I'm pointing out these issues because this is not what will be written in the Gospels. Why not ? I don't know. The evangelists were nowhere near me when this happened. And regardless of what people have said, they didn't know me. I'm not angry with them, but nothing is more irritating than those people who, under the pretext that they love you, claim that they know you inside out.
Thirst is a retelling of the final days of Jesus' life, told from a jail cell in which he is placed in the day between his trial and his execution. This day, as Jesus notes, doesn't exist--the Gospels present a whirlwind between the betrayal in the Garden of Gethsemane and the crucifixion--but as a literary conceit it works and is consistent with Nothomb's Jesus who is, let's be honest, a bit prickly.
The best part of the book is the seriousness with which it takes the incarnation, the actual embodiment of Jesus. The central image, that of desire, most clearly addressed in the literal thirst of the title but also illustrated by Jesus' desire for food (he's annoyed at how slowly John eats), physical intimacy (he's in a sexual relationship with Mary Magdalene, here styled as Madeline), touch (his favorite moment to reflect on from his perch in eternity is the Pieta), and companionship. There's an anti-gnostic flair to the best sections, aggressive pushback at the gnostic idea of the flesh as evil. Nothomb pushes it even further than most, claiming that God was deficient--indeed, that creation itself is deficient--because it is corporeal while God, having no body, is not.
The first half of the book, where Jesus talks about his miracles and ministry, I enjoyed a lot. Jesus didn't, he says, enjoy performing most of his miracles. Only the wedding at Cana was enjoyable, and after that, miracles were necessary but hard, painful. One is reminded, though Nothomb doesn't cite it, of Luke 8:46, when Jesus is touched by a sick woman and she is healed: "I felt power going out of me." Jesus, when healing here, draws on a power he calls "the husk", a strange name I couldn't quite suss out the reasoning behind. Perhaps this Jesus is a bit touchy because he feels, in a way most Jesuses do not, the loss of his power as it is used to heal others but not himself.

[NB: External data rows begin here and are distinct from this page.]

optB88-vdW run on ordered W0.5Mo0.5Al (#47) finished: electronic density of states near the Fermi level (within about 0.2 eV) = 0.652 states/eV per atom
DFT (LDA) run on Co4AlIn2Ge (#47), +1.5% (001) biaxial strain finished: electronic density of states near the Fermi level (within about 0.2 eV) = 0.548 states/eV per atom, electron spin polarization in an energy window around E_F = 25.26 %, maximum site-projected spin moment = 0.606 μB
rVV10 run on 1T-titanium(IV) sulfide, [1-100]–[11-20] shear strain: +3.6% finished: electronic density of states near the Fermi level (within about 0.2 eV) = 0.154 states/eV per atom, average electron speed at the Fermi level = 2.520 10⁵ m/s, strain energy = 4.165 meV/atom, τ = 1.916 GPa
DFT (LDA) run on LuAuGe (#186), -1% strain applied along the [1-100] axis finished: electronic density of states near the Fermi level (within about 0.2 eV) = 0.213 states/eV per atom
HISS run on AgLa2Y (#119) (remark: doubtful: the average over energy may be far from the value at the Fermi level itself, and can even change the other way) finished: electronic density of states near the Fermi level (within about 0.2 eV) = 1.321 states/eV per atom
DFT (r2SCAN) run on ScAuCu (#63), in the ScNiCu lattice finished: electronic density of states near the Fermi level (within about 0.2 eV) = 0.459 states/eV per atom, directionally averaged bare plasma frequency = 5.108 eV, ⟨ρλ⟩ (orientational average) = 11.95 10⁻¹⁶ Ω m²
SG4 run on VMnGa2 (#216) finished: electronic density of states near the Fermi level (within about 0.2 eV) = 0.177 states/eV per atom, average electron speed at the Fermi level = 2.196 10⁵ m/s
r2SCAN-L run on La2PtAl3 (R-3m) finished: electronic density of states near the Fermi level (within about 0.2 eV) = 0.529 states/eV per atom
BEEF-vdW run on Ba4PO (#10) finished: electronic density of states near the Fermi level (within about 0.2 eV) = 0.901 states/eV per atom
hybrid DFT (HSE06) run on Ti2Si2TeSe (#99), in the Zr2Si2TeSe lattice (remark: doubtful: a control may not isolate what it is meant to, or may not be quite as described) finished: electronic density of states near the Fermi level (within about 0.2 eV) = 0.165 states/eV per atom
HISS run on InCdVBr6 (#149), in the InMnVBr6 lattice finished: electronic density of states near the Fermi level (within about 0.2 eV) = 0.058 states/eV per atom, electron spin polarization in an energy window around E_F = -76.15 %, maximum site-projected spin moment = 2.689 μB
DFT (LDA) run on Nb3As (#223) finished: electronic density of states near the Fermi level (within about 0.2 eV) = 0.552 states/eV per atom
hybrid DFT (HSE06) run on NiAgTe (#129), in the NiCuTe lattice finished: electronic density of states near the Fermi level (within about 0.2 eV) = 0.293 states/eV per atom
hybrid DFT (HSE06) run on IrAl4 (#166) finished: electronic density of states near the Fermi level (within about 0.2 eV) = 0.353 states/eV per atom
DFT (PBEsol) run on Ir5RhSi4 (#12), +3.6% (001) biaxial strain finished: electronic density of states near the Fermi level (within about 0.2 eV) = 0.242 states/eV per atom, strain energy = 54.33 meV/atom, average in-plane stress (tensile positive) = 16.26 GPa
WC run on hexagonal WC (P-6m2), +2.4% uniaxial strain along [0001] finished: electronic density of states near the Fermi level (within about 0.2 eV) = 0.137 states/eV per atom
LAK run on Ir2Rh (#71), in the Ir2Ni lattice finished: electronic density of states near the Fermi level (within about 0.2 eV) = 0.839 states/eV per atom, average electron speed at the Fermi level = 6.038 10⁵ m/s
DFT (LDA) run on ZrTaSi (#129) finished: electronic density of states near the Fermi level (within about 0.2 eV) = 0.450 states/eV per atom
DFT (r2SCAN) run on HfNb5Pd2 (#71), +2% (100) biaxial strain finished: electronic density of states near the Fermi level (within about 0.2 eV) = 1.048 states/eV per atom, strain energy = 4.899 meV/atom, average in-plane stress (tensile positive) = 2.361 GPa
DFT (r2SCAN) run on MgNdPtGe2 (#119) finished: electronic density of states near the Fermi level (within about 0.2 eV) = 0.763 states/eV per atom, electron spin polarization in an energy window around E_F = 64.55 %, maximum site-projected spin moment = 3.202 μB
DFT (LDA) run on InAu2Sb (R-3m), +1.6% uniaxial strain along [1-100] (remark: doubtful: it relaxed to a cell whose proportions differ from the given one's by over 8%) finished: electronic density of states near the Fermi level (within about 0.2 eV) = 0.396 states/eV per atom, average electron speed at the Fermi level = 11.25 10⁵ m/s, strain energy = 0.460 meV/atom, uniaxial stress (tension positive) = 0.316 GPa
DFT (r2SCAN) run on MoAu3Zn2 (#123), in the MoRh3Zn2 lattice finished: electronic density of states near the Fermi level (within about 0.2 eV) = 0.398 states/eV per atom, directionally averaged bare plasma frequency = 6.765 eV, free-carrier plasma energy in the ab plane = 7.394 eV, unscreened plasma frequency along c = 5.286 eV, ⟨ρλ⟩ (orientational average) = 9.158 10⁻¹⁶ Ω m², ab-plane ρ × λ = 8.010 10⁻¹⁶ Ω m²
DFT (r2SCAN) run on MnFe2Al3 (#123), pressure: 8 GPa finished: electronic density of states near the Fermi level (within about 0.2 eV) = 0.789 states/eV per atom, electron spin polarization in an energy window around E_F = -67.17 %, maximum site-projected spin moment = 2.690 μB
rSCAN run on Re3SnGe2 (#191), in the Mn3SnGe2 lattice finished: electronic density of states near the Fermi level (within about 0.2 eV) = 0.678 states/eV per atom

The second half, focusing on the crucifixion, was dicier. I tried very hard to put aside any theological irritation, but certain ideas were repeatedly so frequently that they began to grate, especially Jesus' repeated paeans to the love between he and Madeline. In Thirst, transcendence comes ultimately from this relationship, and it makes the story feel small. The Passion as a doomed romance was never going to be a winner for me--is there a single novel about Jesus that doesn't lean on Jary?
Finally, the book ended on a low note, with Jesus referencing "affirmative action" from the cross, stating that, contra the Gospels, he didn't ask God to forgive his killers, and, finally, achieving his great redemptive moment in the realization that the person who really needed forgiven was... himself. Yeah, after a monologue about how badly his sadistic Father has screwed things up, he realizes that he needs to let all his anger toward himself, for spending his life on others, go, and he dies.
There are good ideas, good writing, powerful themes, but ultimately, there's nothing transcendent in Thirst, for me. Jesus isn't someone you'd want to spend time with--and there's a good chance he wouldn't want to hang out with you either--and his life and death really accomplish nothing in particular. On Easter weekend, it just didn't hit right. Novels about Jesus don't need to be theologically rigorous, but I don't understand making Jesus the protagonist of your book if you've got nothing theological to say.